As for why it’s so important for UW-River Falls’ students to play such an active role in research like what’s being done with IceCube? Madsen knows the answer lies beyond the basic understanding of neutrinos and blazars.

“This type of work, people often ask ‘what do you think it would be good for? What might the value be?’ The reality is we don’t know,” he said. “There are lots of skills, though, that are developed that can be utilized in many different areas.”

“We’ve had roughly 150 students at River Falls work on this project and almost all of them have gone on to do something else. A handful of them have gone on to get Ph.Ds in physics. Most are engineers or technicians or are working in industry analyzing data. The skills that they developed by working on problems like this turn out to be transferable though.”

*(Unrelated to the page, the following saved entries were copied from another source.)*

First-principles data

DFT-r2SCAN run on Sn1 Th3 (Pm-3m) finished: specific surface energy of the easiest face in its most favourable termination = 1.05 J/m^2, work function of the most stable termination of the lowest-energy surface = 3.53 eV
With PBEsol, we obtain for Pb2CdSnSe4 (space group P2/m) a Voigt–Reuss–Hill shear modulus of 25.17 GPa, a Young's modulus E in the Hill approximation of 65.87 GPa, a polycrystalline Poisson's ratio ν (Hill average) of 0.308, an aggregate compressional wave velocity VP of 3.459 km/s, a transverse elastic wave velocity in the polycrystal of 1.821 km/s and a θD from elastic constants of 203.9 K.
With revTPSS, we obtain for Rh4AgLi (space group Pmmm) (+2.4% shear strain between [010] and [001]) a DOS within ~0.2 eV of EF of 1.146 states/eV per atom.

PBEsol ΔSCF on r2SCAN+rVV10 geometries gives a surface Mo atom (bonded to 2 O and 10 Mo, and to O of the adsorbate; 1.1 Å below the adsorbate-free surface's top heavy atom) beside intact adsorbed BuOH on p(2×1)-O/Mo(110) (0.5 ML, threefold hollow) (adsorption density 0.89 nm⁻²) (remark: its lab check passed, but had no case like this) a Mo 3d5/2 binding energy (referenced to the Fermi level, calibrated to one measured line) of 228.30 eV and a ΔBE(Mo 3d5/2) vs. the substrate peak of 0.41 eV.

Computed values

- Cr₂Fe₅ [I4/mmm], (001) face, 9.6 Å thin film: r2SCAN meta-GGA (remark: doubtful) largest local magnetic moment (spin contribution) 3.186 μB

Simulation summary

AgO2 (Cmcm)
functional: r²SCAN+rVV10
ΔH_f: 0.3 eV per atom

DFT results

| compound | space group | system | functional | remark | result |
|---|---|---|---|---|---|
| tetragonal MgCo4Zn3 | P4/mmm, tetragonal | - | MACE-MPA-0 (machine-learned potential) | doubtful: it relaxed to a cell whose proportions differ from the given one's by over 8% | volume per atom 12.7 A^3/atom |
| KCo2S2 | I4/mmm | - | MS-PBEl | - | mean density of states in a window of roughly ±0.2 eV centred on EF 0.501 states/eV per atom; spin polarisation near the Fermi level -5.41 %; largest local magnetic moment (spin contribution) 2.102 Bohr magnetons |
| tetragonal Ca2AlGaN2 | I-4m2, tetragonal | - | DFT (r2SCAN) | - | volume per atom 16.0 A^3/atom |
| trigonal BaMg2P2O8 | P-3, trigonal | -1% biaxial strain in the (0001) plane | SevenNet-0 (machine-learned potential) | - | volume per atom 15.6 A^3/atom |
| orthorhombic Ba3Cu2O5 | Immm, orthorhombic | - | CHGNet 0.3.0 (machine-learned potential) | - | lowest zone-centre optic mode frequency (negative when imaginary) 40.53 1/cm |
| orthorhombic AgH2OCl | Pmma, orthorhombic | +2% biaxial strain in the (001) plane, other dimensions held | DFT (r2SCAN) | - | median photon energy hν for optical transitions 9.150 eV; strain energy per atom 1.674 meV per atom; average of the two in-plane principal stresses (tension taken as positive) 1.299 GPa |
| orthorhombic Co6Pt2FeNi | Amm2, orthorhombic | - | PET-OMat-S (machine-learned potential) | - | Hill-averaged shear modulus GH 70.51 GPa; VRH Young's modulus 179.7 GPa; ν (Hill average) 0.274; polycrystalline P-wave velocity 4.377 km/s; S-wave velocity of the polycrystalline material 2.442 km/s; elastic-constant Debye temperature TD 353.0 K |
| cubic Rb2MgCdF6 | Fm-3m, cubic | +1% biaxial strain in the (001) plane | DFT (r2SCAN) | doubtful: two programs disagree under PBEsol | directionally averaged hole effective mass (harmonic mean) 9.078 m₀ |
| monoclinic SrGaTaSe5 | C2/c, monoclinic | - | B1WC | - | theoretical Eg (direct) 0.253 eV |
| orthorhombic SrPd3B | Imma, orthorhombic | - | HISS | - | theoretical VBM–CBM gap 0.00 eV |
| triclinic C12H16NiO2Se8 | P-1, triclinic | on the lattice of C12H16NiO2S8 | HSE06+D3(BJ) | - | me* 1.87 m₀ |
| orthorhombic Pt6Co5Si | Cmmm, orthorhombic | - | PET-OMat-S (machine-learned potential) | - | Hill-averaged shear modulus GH 80.76 GPa; VRH Young's modulus 212.0 GPa; ν (Hill average) 0.312; polycrystalline P-wave velocity 4.403 km/s; S-wave velocity of the polycrystalline material 2.300 km/s; elastic-constant Debye temperature TD 321.4 K |
| orthorhombic TiV2CrN4 | Imma, orthorhombic | Imma order with 62% unlike pairs | DFT (PBEsol) | doubtful | mean density of states in a window of roughly ±0.4 eV centred on EF 0.624 states/eV per atom; spin polarisation near the Fermi level -11.47 %; largest local magnetic moment (spin contribution) 2.071 Bohr magnetons; relative energy vs. P2/m ordering -17.52 meV per atom |
| tetragonal Mg2ZrCu | P4/mmm, tetragonal | - | LAK | - | mean density of states in a window of roughly ±0.2 eV centred on EF 0.702 states/eV per atom; average Fermi velocity 5.075 10⁵ m/s |
| Mo | Im-3m | -2.4% uniaxial strain along [001] | AM05 | - | mean density of states in a window of roughly ±0.2 eV centred on EF 0.622 states/eV per atom; average Fermi velocity 8.068 10⁵ m/s; strain energy per atom 12.96 meV per atom; uniaxial stress (+ tensile, − compressive) -10.87 GPa |
| tetragonal RuPt6Ni | P4/mmm, tetragonal | - | DFT (PBEsol) | - | enthalpy of formation -0.02 eV/atom |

[rev-vdW-DF2] surface reaction NH2NH_ads → NHNH_ads + H_ads on Ru(0001) with 11.8 × 10¹⁴ cm⁻² of preadsorbed O, simulation cell of 1.02 nm² in the surface plane: nitrogen-hydrogen distance in the activated complex (bond being broken) = 1.58 Å, TS imaginary mode frequency with a frozen slab (absolute value) = 731 cm⁻¹, total net Bader charge of the adsorbed species in the TS geometry = -0.24 e, ZPVE correction to the forward barrier height = -0.23 eV
[r2SCAN] zinc-blende GeSi (F-43m), Ta on Si's site, ordered model, charge +1, Ta relaxed off the site, like an interstitial beside a vacancy: on-site spring constant k_min of tantalum in the most compliant direction = 12.1 eV/Å², intermediate principal on-site spring constant k_mid of tantalum = 15.6 eV/Å², Ta self-force constant along the stiffest principal axis = 17.4 eV/Å²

First-principles data

According to r²SCAN, GaInZn₄O₇ (space group P6₃/mmc) (-2.4% biaxial strain parallel to (0001)) has a lowest zone-center optical phonon frequency (negative if imaginary) of 22.46 cm-1, an average ε_∞ of 4.117 and a directionally averaged long-wavelength refractive index of 2.029.
At the HSE level, RbOsF6 (space group R-3) shows a lowest zone-center optical phonon frequency (negative if imaginary) of 29.65 cm-1.
At the GGA-PBEsol level, SrLaNaSSe2 (space group Cmcm) (on the lattice of SrLaAgSSe2) shows a lowest zone-center optical phonon frequency (negative if imaginary) of 38.01 cm-1.
At the r²SCAN level, corundum-type V₂O₃ shows a lowest zone-center optical phonon frequency (negative if imaginary) of 163.5 cm-1.
At the vdW-DF3-opt2 level, Rh₃W (space group Pm3̄m) shows a lowest zone-center optical phonon frequency (negative if imaginary) of 96.94 cm-1.
At the r²SCAN+D3(BJ) level, Ga₂Tl₂S₃Te (space group P3m1) (under 2 GPa) shows a lowest zone-center optical phonon frequency (negative if imaginary) of 22.69 cm-1.
According to r²SCAN, SnAgSb (space group F4̄3m) (+0.75% uniaxial deformation along [001]) has a lowest zone-center optical phonon frequency (negative if imaginary) of 37.74 cm-1.
At the r²SCAN level, Cd₂SnNa₂Te₄ (space group C2/m) shows a lowest zone-center optical phonon frequency (negative if imaginary) of -44.29 cm-1, an average ε_∞ of 8.198 and a directionally averaged long-wavelength refractive index of 2.863.
At the PBEsol+D3(BJ) level, BeS (space group P3̄m1) (-1% biaxial strain parallel to (0001)) shows a lowest zone-center optical phonon frequency (negative if imaginary) of 167.7 cm-1.
At the r²SCAN level, Sn₂Au₂Ba (space group I4/mmm) (+4.5% [110]/[001] shear strain) shows a lowest zone-center optical phonon frequency (negative if imaginary) of 42.26 cm-1.
According to SOGGA11, CrN₂ (space group P6₃/mmc) has a lowest zone-center optical phonon frequency (negative if imaginary) of 210.1 cm-1.
According to HSE, Ga₃BP₄ (space group P4̄m2) (+2.25% biaxial strain in (001), no Poisson relaxation) has a lowest zone-center optical phonon frequency (negative if imaginary) of 97.06 cm-1.
At the r²SCAN+rVV10 level, YTeH (space group C2/m) shows a lowest zone-center optical phonon frequency (negative if imaginary) of -117.7 cm-1.
At the r²SCAN level, Nb₃N (space group P6̄m2) (with the lattice vectors of Re₃N) shows a lowest zone-center optical phonon frequency (negative if imaginary) of -154.9 cm-1.
According to GGA-PBEsol, In₂ScGaN₄ (space group Cm) (-1% biaxial strain parallel to (100)) has a lowest zone-center optical phonon frequency (negative if imaginary) of 114.4 cm-1.
At the r²SCAN level, ordered Hg₀.₅Mg₀.₅Se (space group Pmc2₁) shows a lowest zone-center optical phonon frequency (negative if imaginary) of 20.91 cm-1.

As for now, the research, the collaboration and the journey to find more answers will continue for Madsen and his students. The IceCube project has funding secured for almost 15 more years and Madsen is hopeful that this recent finding, along with bigger plans for the future, will help ensure the continuation of the IceCube collaboration for years to come.

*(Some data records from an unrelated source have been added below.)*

Calculated properties

crystal & symmetry & functional & remark & excess enthalpy over a mechanical mixture of Imm2 Al5P2As3 and Imm2 Ga5P2As3 [meV atom⁻¹] \\
\hline
AlGa4P2As3 & Cm & WC & doubtful: it includes the strain energy of another functional's geometry & -3.610 \\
r2SCAN+U gives LiMoSiO4 (Cmcm) a V/N of 10 Å^3/atom. HSE06 predicts that Cu2HfTeSeS (C2/m) has a theoretical direct band gap of 1.23 eV, a theoretical Eg^SOC of 0.89 eV and a theoretical minimum direct band gap with spin-orbit coupling of 1.15 eV.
Computed values

Calculations on AgBSe2 (space group I-42d, tetragonal) with PBEsol yield a volume per atom of 18.6 Å³ per atom.
Calculations on Sc2CH2 (space group P-3m1, trigonal) with HSE06 yield a DOS within ~0.2 eV of E_F of 0.081 states/eV per atom.
Calculations on Si3C (space group Pmn2_1, orthorhombic) (-1% biaxial strain parallel to (100)) with Tersoff (force field) yield an energy relative to the unstrained structure of 3.024 meV atom⁻¹ and an avg. in-plane stress (+ = tension) of -3.428 GPa.
With PBEsol, we obtain for ordered Cs0.5Rb0.5CaSb (space group P4mm, tetragonal) (remark: doubtful) an average electron effective mass of 0.59 mₑ.
Calculations on Zn2AlNO2 (space group Cmc2_1, orthorhombic) with PET-OMat-S (machine-learned potential) yield a minimum optical phonon frequency ω_min at the Γ point (imaginary modes negative) of 109.1 cm^-1, an average κ_L at room temperature of 19.82 W/m·K and an average κ_L at room temperature (isotopically pure) of 20.96 W/m·K.
Calculations on NaCdCl3 (space group Pm-3m, cubic) with GW (G0W0 from PBE) yield a calculated electronic band gap of 3.76 eV.
Calculations on B5P2As2Sb (space group Imm2, orthorhombic) with AM05 (remark: doubtful: it includes the strain energy of another functional's geometry) yield an E_form of -0.05 eV/atom.
Calculations on CaCuNiGa2 (space group I-4m2, tetragonal) with PBEsol yield an E_form of -0.36 eV/atom.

“The neat thing is we have an opportunity to do something where we just say, I want to try to understand this. In some simple sense, it’s no different than saying I want to climb the highest mountain. We’re motivated by trying to conquer something,” Madsen said.

“It’s hard to explain in easily understood terms why it’s a great thing. It’s like any human accomplishment, whether it’s running or making a great movie or a sculpture, it’s kind of what we create as humans,” he reflects. “We created this incredible instrument that allows us to see things that before were thought to be almost impossible to capture.”

“I think, in the end, it’s a neat story of this international group of people that united to accomplish this great thing,” he concluded.

For more information about the IceCube South Pole Neutrino Observatory, visit https://icecube.wisc.edu/. Additional information on the blazar detection announcement, visit https://icecube.wisc.edu/news/view/586.

For more information about Madsen and the UW-River Falls Physics Department, including information about UWRF’s collaboration* with IceCube, visit https://www.uwrf.edu/PHYS/.

 

* The project's success at UW-River Falls is a team effort. Physics faculty Rellen Hardtke did her Ph.D. research on the predecessor to the IceCube project, AMANADA, and Glenn Spiczak and Surujhdeo Seunarine have spent the majority of their careers working on the IceCube project. In the last half decade, Professor Lowell McCann has contributed his optics expertise supervising summer research projects for undergraduates during astrophysics research at UWRF.